Re: [Bacula-devel] [Bacula-users] Improving job scheduling flexibility

SourceForge Headquarters 225 Broadway Suite 1600 San Diego, CA 92101 +1 (858) 454-5900

On Monday 25 February 2008 22.07:06 Arno Lehmann wrote:
> Hi,
>
> 25.02.2008 18:47, mar...@up... wrote:
> > In the message dated: Sat, 23 Feb 2008 12:40:43 +0100,
> > Kern Sibbald  used the subject line
> > 	<[Bacula-users] Improving job scheduling flexibility>
> > and wrote:
>
> ...
>
> > =>
> > => Finally Job Proximity is to allow a bit of overlap.  For example, if a
> > job has => been running 20 minutes or ran 20 minutes ago, you might want
> > to not apply => the rules.
> >
> > Could you elaborate on what this means to you a bit more?
> >
> > I see the distinction here being mainly in terms of jobs that take a
> > "long" time vrs a "short" time.
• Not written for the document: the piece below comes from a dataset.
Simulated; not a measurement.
{"formula": "RhIr2", "space_group": "Immm", "property": "Mössbauer parameters", "of": {"nucleus": "193Ir"}, "method": {"name": "r²SCAN", "program": "our DFT code", "known_error": "In our tests its isomer shifts missed 7 measured ones by 0.12 mm/s on average, of a range of 2.5, but none was in an alloy."}, "notes": ["The parameters are for atoms at rest. They are calculated with harder PAW data than usual. Velocities are for the γ ray of 73 keV. The splitting has the sign of eQVzz, for the ground level's tabulated quadrupole moment Q of +751 mb (Stone, IAEA, INDC(NDS)-0833, 2021).", "The isomer shift is against Ir metal, from the density at the nucleus by a straight line that is fitted to the measured shifts of 7 sites. So few sites make the known error itself unsure, and five of them are complex ions, which we calculated in salts of our own choice. We have compared this nucleus's splitting with measurement in only one oxide, where they agreed.", "Spin–orbit coupling is left out, which can move the gradients at and beside Ir. In our tests it moved some heavy elements' by next to nothing, and Bi's in Bi₂Se₃ by over half.", "In our repeats, our DFT code's and VASP's largest splittings of this nucleus differed by over a quarter in 8 of 34 crystals.", "The line was fitted to shifts from −2.26 to +0.26 mm/s, so one outside that range may be further off."], "structure": {"cell": {"a": 2.708, "b": 3.83, "c": 8.112}, "sites": [["Rh", "2a", 0, 0, 0], ["Ir", "4i", 0, 0, 0.3319]], "relaxed_in": "r²SCAN", "starting_structure": "a calculated one from the Alexandria database"}, "values": {"sites": {"Ir": {"isomer_shift_mm_per_s": 0.32}}}, "ground_state": {"method": "r²SCAN", "program": "our DFT code", "energy_above_hull_meV_per_atom": 0, "magnetic_order": "none"}, "notes_on_the_results": {"notes": ["By Löwdin's projections, Ir's d orbitals hold 7.83 electrons, and dxy + dx²−y² − (dxz + dyz)/2 − dz² is 0.00, with z along the axis of Vzz. These counts move charge from anions to cations, so they compare only between sites with like neighbours, and to about 0.03 electron. A positive imbalance makes Vzz more positive, but uneven p orbitals, which aren't counted, often outweigh it."]}, "run_times": {"this_property": ["Our DFT code, r²SCAN single point with electric field gradients (3 atoms, 24,000 k-points, 800 eV cutoff): 66 s on 16 vCPUs (AMD EPYC).", "Our DFT code, r²SCAN single point with electric field gradients (3 atoms, 9,000 k-points, 800 eV cutoff): 81 s on 4 vCPUs (AMD EPYC).", "Our DFT code, r²SCAN single point (3 atoms, 4,608 k-points): 19 s on 4 vCPUs (AMD EPYC).", "Together these used 24 vCPU-minutes."]}}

If the entire job normally takes 30
> > minutes, I don't really care whether there's a duplicate, and it doesn't
> > matter to me if the duplicate starts 1 minute after the original or 29
> > minutes after.
> >
> > However, if the job normally takes 18 hours, then the conditions are very
> > different. In this case, I really, really, really don't want a duplicate
> > running if there's a lot of overlap--this would have a major effect on
> > disk loads on the client, on network traffic, and on disk/cpu/media
> > resource on the bacula server. However, if the original job is almost
> > near completion when the duplicate is launched, then I don't want to
> > cancel the duplicate. In this case, the reasoning is that canceling the
> > duplicate would result in a long window with no backups, in an effort to
> > close a small window of duplicate (simultaneous) backups running.
>
> That's a very important distinction, and Kerns proposal will work only
> if the one setting up the jobs correctly estimates the expected job
> run time. As such, it's a "good enough" solution IMO.
>
> > Here's a very complicated proposal, which will almost certainly be
> > rejected,
>
> Let's wait... I would vote for it :-)
>
> > that really leverages Bacula's database backend and gives a really
> > powerful feature:
> >
> > 	if the job historically takes over $DURATION [minutes|hours|days]
> > 	and the current job is at least $PERCENTAGE complete, then allow the
> > duplicate to run, otherwise kill the duplicate
> >
> > 		in this case, $DURATION would be determined from database stats,
> > 		as an average of previous runs of the same job at the same level.
> >
> > 		I could also see an algorithm that
> > 		gives more weight to the duration of the most recent backups if the
> > 		standard deviation of the average vrs. the most recent backups is
> > 		greater than a specified value. This is because a given backup is
> > 		more likely to take "almost as much" time as the most recent backup
> > 		of the same level than as much time as a much earlier backup.
> >
> > 		similarly, the $PERCENTAGE value could be expressed as a range,
> > 		incorporating the standard deviation in the backup duration
>
> Yes. Actually, I don't think this is so hard to get out of the
> catalog. Of course, I would need quite a number of attempts in SQL to
> get reasonable results, but still it should be possible with a
> reasonable amount of work invested.
>
> > [As an aside, I'd like to see this kind of predictive/AI capability put
> > into more of bacula, particularly in the scheduling. It would be
> > wonderful to use the historic records to allow bacula to schedule jobs
> > most efficiently, in a way similar to Amanda, rather than hard-coding
> > specific times in each job resource.]
>
> I also agree, though I find that in many cases, especially due to
> auditing requirements or scheduled removal to off-site storage, a
> fixed schedule for backups is required despite the easier setup with
> such an automatic scheduling. I would like to be able to express
> something like "job retention time = 8 months" "keep jobs = 6" and
> "job max interval = 5 weeks" /for full backups) and Bacula decides
> when to run full backups and which old ones to purge...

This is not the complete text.